▶ _WHAT IS EXPECTED_
Look for the word "spin" in the data below, and copy every line that holds it.

##############################

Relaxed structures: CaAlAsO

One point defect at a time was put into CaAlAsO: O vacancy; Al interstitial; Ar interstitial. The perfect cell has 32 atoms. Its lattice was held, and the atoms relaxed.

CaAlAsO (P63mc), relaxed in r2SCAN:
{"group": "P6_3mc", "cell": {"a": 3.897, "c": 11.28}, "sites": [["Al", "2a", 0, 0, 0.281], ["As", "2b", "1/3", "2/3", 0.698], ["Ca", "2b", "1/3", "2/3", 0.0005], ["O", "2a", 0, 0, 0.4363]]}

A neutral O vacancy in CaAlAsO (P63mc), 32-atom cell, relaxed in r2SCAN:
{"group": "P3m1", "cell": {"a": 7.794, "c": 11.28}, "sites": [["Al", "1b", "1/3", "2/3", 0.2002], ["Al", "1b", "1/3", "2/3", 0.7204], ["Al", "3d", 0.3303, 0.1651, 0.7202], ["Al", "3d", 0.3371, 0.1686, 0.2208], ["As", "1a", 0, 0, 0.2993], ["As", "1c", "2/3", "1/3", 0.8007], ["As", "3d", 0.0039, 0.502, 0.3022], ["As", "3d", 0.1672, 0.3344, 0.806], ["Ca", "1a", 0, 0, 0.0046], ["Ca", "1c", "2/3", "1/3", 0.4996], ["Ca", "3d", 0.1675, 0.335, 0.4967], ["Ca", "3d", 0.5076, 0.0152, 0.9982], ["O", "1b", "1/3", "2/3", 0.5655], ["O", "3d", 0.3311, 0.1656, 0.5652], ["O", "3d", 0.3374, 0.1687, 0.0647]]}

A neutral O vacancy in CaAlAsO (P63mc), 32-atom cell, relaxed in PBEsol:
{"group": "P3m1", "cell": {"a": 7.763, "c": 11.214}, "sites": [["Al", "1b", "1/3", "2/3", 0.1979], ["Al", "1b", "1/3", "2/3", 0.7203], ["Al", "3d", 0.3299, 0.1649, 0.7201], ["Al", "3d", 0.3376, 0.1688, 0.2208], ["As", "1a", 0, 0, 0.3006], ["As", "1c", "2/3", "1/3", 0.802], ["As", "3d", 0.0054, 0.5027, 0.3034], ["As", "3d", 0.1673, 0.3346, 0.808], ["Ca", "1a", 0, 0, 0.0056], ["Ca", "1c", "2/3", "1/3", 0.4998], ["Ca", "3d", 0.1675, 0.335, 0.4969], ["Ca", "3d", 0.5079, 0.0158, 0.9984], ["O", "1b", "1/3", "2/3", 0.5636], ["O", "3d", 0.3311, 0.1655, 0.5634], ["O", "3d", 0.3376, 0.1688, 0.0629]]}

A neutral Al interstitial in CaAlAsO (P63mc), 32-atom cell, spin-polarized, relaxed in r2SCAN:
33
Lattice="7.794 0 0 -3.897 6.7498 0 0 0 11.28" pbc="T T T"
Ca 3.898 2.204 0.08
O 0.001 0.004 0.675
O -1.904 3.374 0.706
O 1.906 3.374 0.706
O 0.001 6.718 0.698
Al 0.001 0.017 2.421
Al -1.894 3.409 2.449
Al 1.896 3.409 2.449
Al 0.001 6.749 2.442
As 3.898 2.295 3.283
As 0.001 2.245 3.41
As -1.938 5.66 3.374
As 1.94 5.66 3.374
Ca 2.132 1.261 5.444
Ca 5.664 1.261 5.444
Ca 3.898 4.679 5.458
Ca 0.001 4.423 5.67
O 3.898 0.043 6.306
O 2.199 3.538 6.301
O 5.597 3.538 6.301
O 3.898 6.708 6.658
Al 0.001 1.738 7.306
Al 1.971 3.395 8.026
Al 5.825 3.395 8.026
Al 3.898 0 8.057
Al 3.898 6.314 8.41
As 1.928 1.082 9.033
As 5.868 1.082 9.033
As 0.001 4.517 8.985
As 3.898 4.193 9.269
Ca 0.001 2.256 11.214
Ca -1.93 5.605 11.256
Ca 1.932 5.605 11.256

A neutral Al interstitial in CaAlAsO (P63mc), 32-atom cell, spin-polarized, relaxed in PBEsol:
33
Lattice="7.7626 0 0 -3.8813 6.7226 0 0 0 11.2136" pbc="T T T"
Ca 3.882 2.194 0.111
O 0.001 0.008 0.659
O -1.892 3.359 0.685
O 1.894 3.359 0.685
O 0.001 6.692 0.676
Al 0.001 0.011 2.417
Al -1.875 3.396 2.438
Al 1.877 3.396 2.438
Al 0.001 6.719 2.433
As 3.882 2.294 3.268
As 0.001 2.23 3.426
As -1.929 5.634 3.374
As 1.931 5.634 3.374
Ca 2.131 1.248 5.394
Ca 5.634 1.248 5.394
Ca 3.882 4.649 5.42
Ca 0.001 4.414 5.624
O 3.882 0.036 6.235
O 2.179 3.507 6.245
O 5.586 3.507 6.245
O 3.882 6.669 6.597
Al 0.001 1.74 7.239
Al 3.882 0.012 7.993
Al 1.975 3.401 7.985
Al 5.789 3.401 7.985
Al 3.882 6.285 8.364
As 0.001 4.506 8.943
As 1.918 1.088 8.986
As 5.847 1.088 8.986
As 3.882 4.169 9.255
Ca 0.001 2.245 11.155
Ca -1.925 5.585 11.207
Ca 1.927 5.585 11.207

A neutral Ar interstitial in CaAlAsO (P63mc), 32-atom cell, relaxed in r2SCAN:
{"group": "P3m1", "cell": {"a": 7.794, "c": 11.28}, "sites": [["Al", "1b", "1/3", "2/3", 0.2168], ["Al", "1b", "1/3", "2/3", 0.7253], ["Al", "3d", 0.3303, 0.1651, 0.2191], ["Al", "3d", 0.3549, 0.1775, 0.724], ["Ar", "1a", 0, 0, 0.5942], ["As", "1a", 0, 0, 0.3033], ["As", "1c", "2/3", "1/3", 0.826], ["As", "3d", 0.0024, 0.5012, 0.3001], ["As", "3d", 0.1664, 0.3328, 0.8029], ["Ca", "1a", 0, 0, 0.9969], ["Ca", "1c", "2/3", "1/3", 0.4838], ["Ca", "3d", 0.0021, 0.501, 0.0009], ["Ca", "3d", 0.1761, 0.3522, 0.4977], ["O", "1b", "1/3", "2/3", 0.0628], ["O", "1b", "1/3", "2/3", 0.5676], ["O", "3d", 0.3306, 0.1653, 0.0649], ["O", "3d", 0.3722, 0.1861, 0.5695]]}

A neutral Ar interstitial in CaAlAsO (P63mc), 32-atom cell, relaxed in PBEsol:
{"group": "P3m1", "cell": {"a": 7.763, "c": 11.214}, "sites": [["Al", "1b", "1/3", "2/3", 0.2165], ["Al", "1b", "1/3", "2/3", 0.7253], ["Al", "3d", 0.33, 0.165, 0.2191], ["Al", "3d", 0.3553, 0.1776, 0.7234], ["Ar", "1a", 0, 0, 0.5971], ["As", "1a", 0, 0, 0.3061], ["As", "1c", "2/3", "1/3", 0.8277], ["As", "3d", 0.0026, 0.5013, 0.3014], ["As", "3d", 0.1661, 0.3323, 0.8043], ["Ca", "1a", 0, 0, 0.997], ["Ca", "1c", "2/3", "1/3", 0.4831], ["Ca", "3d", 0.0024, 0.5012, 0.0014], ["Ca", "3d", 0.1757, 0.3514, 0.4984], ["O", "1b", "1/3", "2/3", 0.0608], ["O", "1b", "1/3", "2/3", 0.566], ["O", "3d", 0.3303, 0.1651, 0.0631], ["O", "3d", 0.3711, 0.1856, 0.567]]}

##############################

▶ _OUTPUT OF THE TASK_
A neutral Al interstitial in CaAlAsO (P63mc), 32-atom cell, spin-polarized, relaxed in r2SCAN:
A neutral Al interstitial in CaAlAsO (P63mc), 32-atom cell, spin-polarized, relaxed in PBEsol:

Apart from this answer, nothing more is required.